***** Document segment *****
The very high spatial resolution images from the HiRISE camera on board the Mars Reconnaissance Orbiter have revealed that all the flood features are draped by lava flows (Jaeger et al., 2007).
Research, published in January 2010, described the discovery of a vast single lava flow, the size of the state of Oregon, that "was put in place turbulently over the span of several weeks at most." This flow, near Athabasca Valles, is the youngest lava flow on Mars. It is thought to be of Late Amazonian Age. Other researchers disagree with this idea. Under Martian conditions lava should not stay fluid very long.
The floor of Athabasca Valles is peppered with thousands of small cones and rings formed as steam exploded through the lava flow. Because the flood-carved surface is now covered by lava, it is no longer easy to determine the age of the water floods that passed through Athabasca Valles. It is plausible that the flood was triggered by rising magma and hence the water flood and lava flows are essentially contemporaneous, but this has not been confirmed.
Around 80% of the craters in Athabasca Valles are secondary craters from the impact that created Zunil crater.
*****
• _Task instructions_: According to the passage on Athabasca Valles, which impact crater's formation produced around 80% of the craters there as secondary craters?
***** Study material *****
Estimates, from a fitted model

For each compound: ML-estimated incompressibility [GPa]; ML-estimated Debye temperature θ_D [K]
Sn$_{2}$Cu$_{7}$: 116, 300
Al$_{8}$Zr$_{9}$C$_{15}$: 196, 730
CdTm2O4: 142, 340
Ce2Al9Ir3: 126, 350
Al$_{8}$Ni$_{4}$Y: 120, 540
Zn$_{0.8}$Ba$_{0.2}$ZrO$_{3}$: 168, 510
MoGaO$_{2}$: 189, 500
Co$_{7}$C$_{3}$: 239, 480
Properties predicted by machine learning for materials that may not exist (not simulated directly)

crystal, space group, functional, remark, result
HfGe in contact with diamond(110), -, ML-r2SCAN with HSE06 band edges, this method failed a lab check, Schottky barrier height for electrons 4.28 eV
Na2TiF5, P21/c, ML-r²SCAN, -, static dielectric constant ε_0 7.1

Approximate values from a learned model (not calculations)

Compound & Symmetry & Method & Cohesive energy [eV atom⁻¹] \\
\hline
Mo$_4$CoRuSi$_2$ & P$\bar{4}$m2, #115 & ML-r²SCAN & 5.62 \\
RuNi2Si3 & Pnma & ML-r²SCAN & 5.47 \\
Mn3Zn2Cr3GePt3 & Cmm2 & ML-r²SCAN & 4.03 \\
SrKSb & F-43m & ML-r2SCAN+rVV10 & 2.81 \\
C32H40N2Te2 & P-1 & ML-r2SCAN+rVV10 & 4.74 \\
Ca3SiO5 & P63mc & ML-r²SCAN & 6.00 \\
B$_{12}$H$_{16}$Cl$_4$N$_2$O$_6$Pt & P$\bar{1}$, #2 & ML-r2SCAN+rVV10 & 4.66 \\
Sr$_2$MgReC$_4$ & P2$_1$/m, #11 & ML-r²SCAN & 5.54 \\
Ni$_{14}$CuGa & Cmmm, #65 & ML-r²SCAN & 4.53 \\
Ba$_3$Nb$_2$Ag$_2$As$_2$O$_{16}$ & P$\bar{1}$, #2 & ML-r²SCAN & 5.17 \\
Y$_5$Cu$_2$Zn & I4/mcm, #140 & ML-r²SCAN & 3.92 \\
CsRbLi$_4$As$_2$ & P$\bar{1}$, #2 & ML-r2SCAN+rVV10 & 2.42 \\
MgGa$_{10}$Ag$_7$Ru$_2$ & P4/mmm, #123 & ML-r²SCAN & 3.20 \\
La$_8$ClIn$_2$ & P2$_1$/c, #14 & ML-r²SCAN & 4.02 \\
Ca$_2$Ag$_2$Ga & C2/m, #12 & ML-r²SCAN & 2.88 \\
KLiMgS$_2$ & C2/m, #12 & ML-r²SCAN & 3.52 \\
formula  symmetry  case  theory  remark  result
amorphous B₂Ge₂O₇/4H-SiC interface  -  -  ML-r²SCAN with hybrid band edges  a learned potential made the glass; this method failed a lab check  electron barrier 1.6 eV
Cs2OsCl6  Fm-3m  -  ML-HSE  -  predicted band gap 1.6 eV
monoclinic Ta₉Si  P2₁/m  -  ML-r²SCAN  -  predicted band gap 0.0 eV
orthorhombic Cu₄Ge₃O₁₂As  Pmm2  -  ML-r²SCAN  -  formation energy -1.2 eV per atom
Cd4Se3S  Pmn21  Nd on Cd's site  an ML model of the study of a defect (r²SCAN+rVV10, against HSE06's band edges, with one trapped carrier's self-interaction removed)  further charges may be stable  defect's formation energy in mid-gap, under the growth that favours it 0.6 eV
orthorhombic germanium selenide  Pnma  N substituting for Ge (N_Ge)  ML-DD-RSH-CAM  further charges may be stable  transition level above valence band (+1/0) 0.3 eV
Pt on a CdS (0001) substrate  -  -  ML-r²SCAN  -  interface energy 0.8 J/m²
Ca2Ni  I4/mcm  -  ML-PBEsol with spin–orbit coupling  -  phonon-limited resistivity at 300 K 21 μΩ cm
(102) orthorhombic RuFe₂Zr₃Cl₁₈ surface  P2₁2₁2₁  -  an ML model of the study of adsorption in HSE06 (starting from r²SCAN's structures)  -  adsorption energy of H by HSE06 -0.3 eV
orthorhombic osmium ditelluride  Pnnm  Br substituting for Te (Br_Te)  ML-r²SCAN with HSE06 band edges  further charges may be stable  transition level above valence band (+1/0) 0.6 eV
orthorhombic Co₂YLaGe₄  Amm2  Ge–La antisite pair, charge: 0  ML-r²SCAN  -  energy to exchange two nearby atoms 3.6 eV
cubic Ni₆CuInZn₃Nb₆  F4̄3m  -  ML-r²SCAN  -  predicted band gap 0.0 eV
La4Yb10Sc5Sn2Sb3  P-6m2  -  ML-r²SCAN  -  formation energy -0.6 eV per atom
tetragonal zinc gallium telluride  P4̄2m  -  ML-r²SCAN  -  mean lattice thermal conductivity with one isotope of each element at 300 K by the Boltzmann equation in r2SCAN 7 W/(m K)
cubic Pt₂₄IrCo₇  Pm3̄m  -  ML-r²SCAN  -  formation energy -0.1 eV per atom
Ce (111) in contact with rock salt-type VN (001)  -  -  ML-r²SCAN+rVV10  this method failed a lab check  work of separation 2.4 J/m²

Estimates from a network trained on simulations for materials that may not exist

We ran an ML model of a dielectric-dependent hybrid+SOC on β-Al0.25In0.25Ga1.5O3/β-Al0.75Ga1.25O3 on β-AlIn0.5Ga0.5O3(−201) (remark: this method failed a lab check) and found that its hole barrier from the first layer into the second is 0.2 eV.
When Na3Ni(RuO3)(PO4) (P2_1/m) is calculated with ML-r2SCAN+U, the hole mass is 10 m_e.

Properties predicted by machine learning for known or invented materials (not first-principles results):

Calculations on Ag1 Se1 Sm1 Sr1 Te2 [Cmcm] with ML-r2SCAN+rVV10 yield an incompressibility of 46.1 GPa. Calculations on Ag1 S4 Sn1 Te1 [P-1] with ML-r2SCAN meta-GGA yield an incompressibility of 27.8 GPa.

Estimates, from a fitted model

Columns: ML-estimated fundamental gap [electron volts]; ML-estimated static permittivity; ML-estimated linear thermal expansion coefficient [10⁻⁶/K]; ML-estimated tensile modulus [gigapascals]
Ca5In6Si3B4S26, 3.00 14 12 54
Nd2SrRh2O7, 1.52 16 10 173
SnSe0.14S0.86, 1.06 35 16 49.3
Li2SiS3, 4.18 7.0 13 46.4
Ca4SbPO, 1.61 21 15 95
Rb2HgSe2(H2O)2, 2.33 9 23 21.7
In0.48Ga0.52As, 0.78 14 6.0 88
La3AsS5Br1.8I0.2, 2.79 14 15 53
Ca10La2SiB6O24, 6.26 11 7.8 112
ZnCd2Hg2Se5, 0.93 14 4.4 47.7
RbGaO2, 4.88 9 14 85
Na2.8Y0.97Nb0.03Cl6, 5.48 6.2 31 25.1
CeScS3, 1.31 22 13 98
Gd(GaSe2)3, 2.16 13 11 57
Ge4Te4Co, 0.46 48 15 71
Cl3N [Pnma], 3.89 4.0 37 11.0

Within ML-r2SCAN+rVV10, KCa2Bi6F36 in P-1 is found to have an electron density-of-states effective mass of 5 m₀.
ClH15O7Se13 in P1, no. 1 was studied in ML-r2SCAN+rVV10, where its electron density-of-states effective mass equals 5 m₀.
MoO6SiZn2 in I4cm, no. 108 was studied in ML-r2SCAN+U, where its electron density-of-states effective mass equals 6 m₀.
Rb4SrPu3O12 in P-42c was studied in ML-DFT-r2SCAN, where its electron density-of-states effective mass equals 5 m₀.
Sr2CdTiS5 in Cmc21 was studied in ML-DFT-r2SCAN, where its electron density-of-states effective mass equals 2.6 m₀.
CuLa16Ni7O32 in P-1, no. 2 was studied in ML-DFT-r2SCAN, where its electron density-of-states effective mass equals 5 m₀.
Within ML-r2SCAN+rVV10, AlBiCl6 in P21/c, no. 14 is found to have an electron density-of-states effective mass of 5 m₀.
Within ML-r2SCAN+rVV10, As3Sr4 in Pbam, no. 55 is found to have an electron density-of-states effective mass of 1.1 m₀.
Within ML-r2SCAN+rVV10, ordered Cs1.5K1.5GaSe1.5S1.5 in P21/c, no. 14 is found to have an electron density-of-states effective mass of 0.4 m₀.
Within ML-r2SCAN+rVV10, Cl6LiTaTl in P-31c, no. 163 is found to have an electron density-of-states effective mass of 6 m₀.
Within ML-r2SCAN+U, Ca2CoCu4As5O17 in P3c1 is found to have an electron density-of-states effective mass of 3 m₀.
Within ML-r2SCAN+U, O7P2W in Pa-3, no. 205 is found to have an electron density-of-states effective mass of 3 m₀.
Within ML-DFT-r2SCAN, AlF5Na2 in Cmcm, no. 63 is found to have an electron density-of-states effective mass of 0.6 m₀.
Within ML-r2SCAN+U+rVV10, TlCr2SbH12F in Cc is found to have an electron density-of-states effective mass of 5 m₀.
Within ML-DFT-r2SCAN, (H3O)AgSO4 in Pna21 is found to have an electron density-of-states effective mass of 0.6 m₀.
Bi4SnS7 in P-3m1 was studied in ML-r2SCAN+rVV10, where its electron density-of-states effective mass equals 0.4 m₀.
Within ML-r2SCAN+U, F6FeMnNi in P42/mnm, no. 136 is found to have an electron density-of-states effective mass of 10 m₀.
Within ML-DFT-r2SCAN, KO6PuS in P-1, no. 2 is found to have an electron density-of-states effective mass of 13 m₀.
Within ML-r2SCAN+rVV10, LaLiTe2 in Pmmn, no. 59 is found to have an electron density-of-states effective mass of 0.6 m₀.
Ga2O6Sr3 in C2/c, no. 15 was studied in ML-DFT-r2SCAN, where its electron density-of-states effective mass equals 0.4 m₀.
Within ML-DFT-r2SCAN, MgI2·8H2O in Cmce, no. 64 is found to have an electron density-of-states effective mass of 0.4 m₀.
Within ML-DFT-r2SCAN, paraelectric Bi2Nb2O9Pb is found to have an electron density-of-states effective mass of 1.1 m₀.
Mg2Na2O3 in C2, no. 5 was studied in ML-DFT-r2SCAN, where its electron density-of-states effective mass equals 0.4 m₀.
Co2NiO6 in Cmce, no. 64 was studied in ML-r2SCAN+U+rVV10, where its electron density-of-states effective mass equals 4 m₀.
SrLiSc3Nb6O15 in P21/c was studied in ML-DFT-r2SCAN, where its electron density-of-states effective mass equals 6 m₀.
Within ML-DFT-r2SCAN, CaGaH6Rb in Imma, no. 74 is found to have an electron density-of-states effective mass of 0.6 m₀.
FrZnAs in P63/mmc was studied in ML-r2SCAN+rVV10, where its electron density-of-states effective mass equals 0.09 m₀.
Within ML-DFT-r2SCAN, BLuMgO4 in Pnma, no. 62 is found to have an electron density-of-states effective mass of 0.5 m₀.
F5Rb2Zn in P4/mmm, no. 123 was studied in ML-DFT-r2SCAN, where its electron density-of-states effective mass equals 12 m₀.
Cu2PtBr8 in C2/m was studied in ML-r2SCAN+rVV10, where its electron density-of-states effective mass equals 6 m₀.
ordered Ba0.75Sr0.25FeSi2O6 in P63/mcm, no. 193 was studied in ML-r2SCAN+U, where its electron density-of-states effective mass equals 4 m₀.
Within ML-DFT-r2SCAN, Li2Mn5Tl2Fe2S12 in P2 is found to have an electron density-of-states effective mass of 5 m₀.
*****
• _Result_: Zunil crater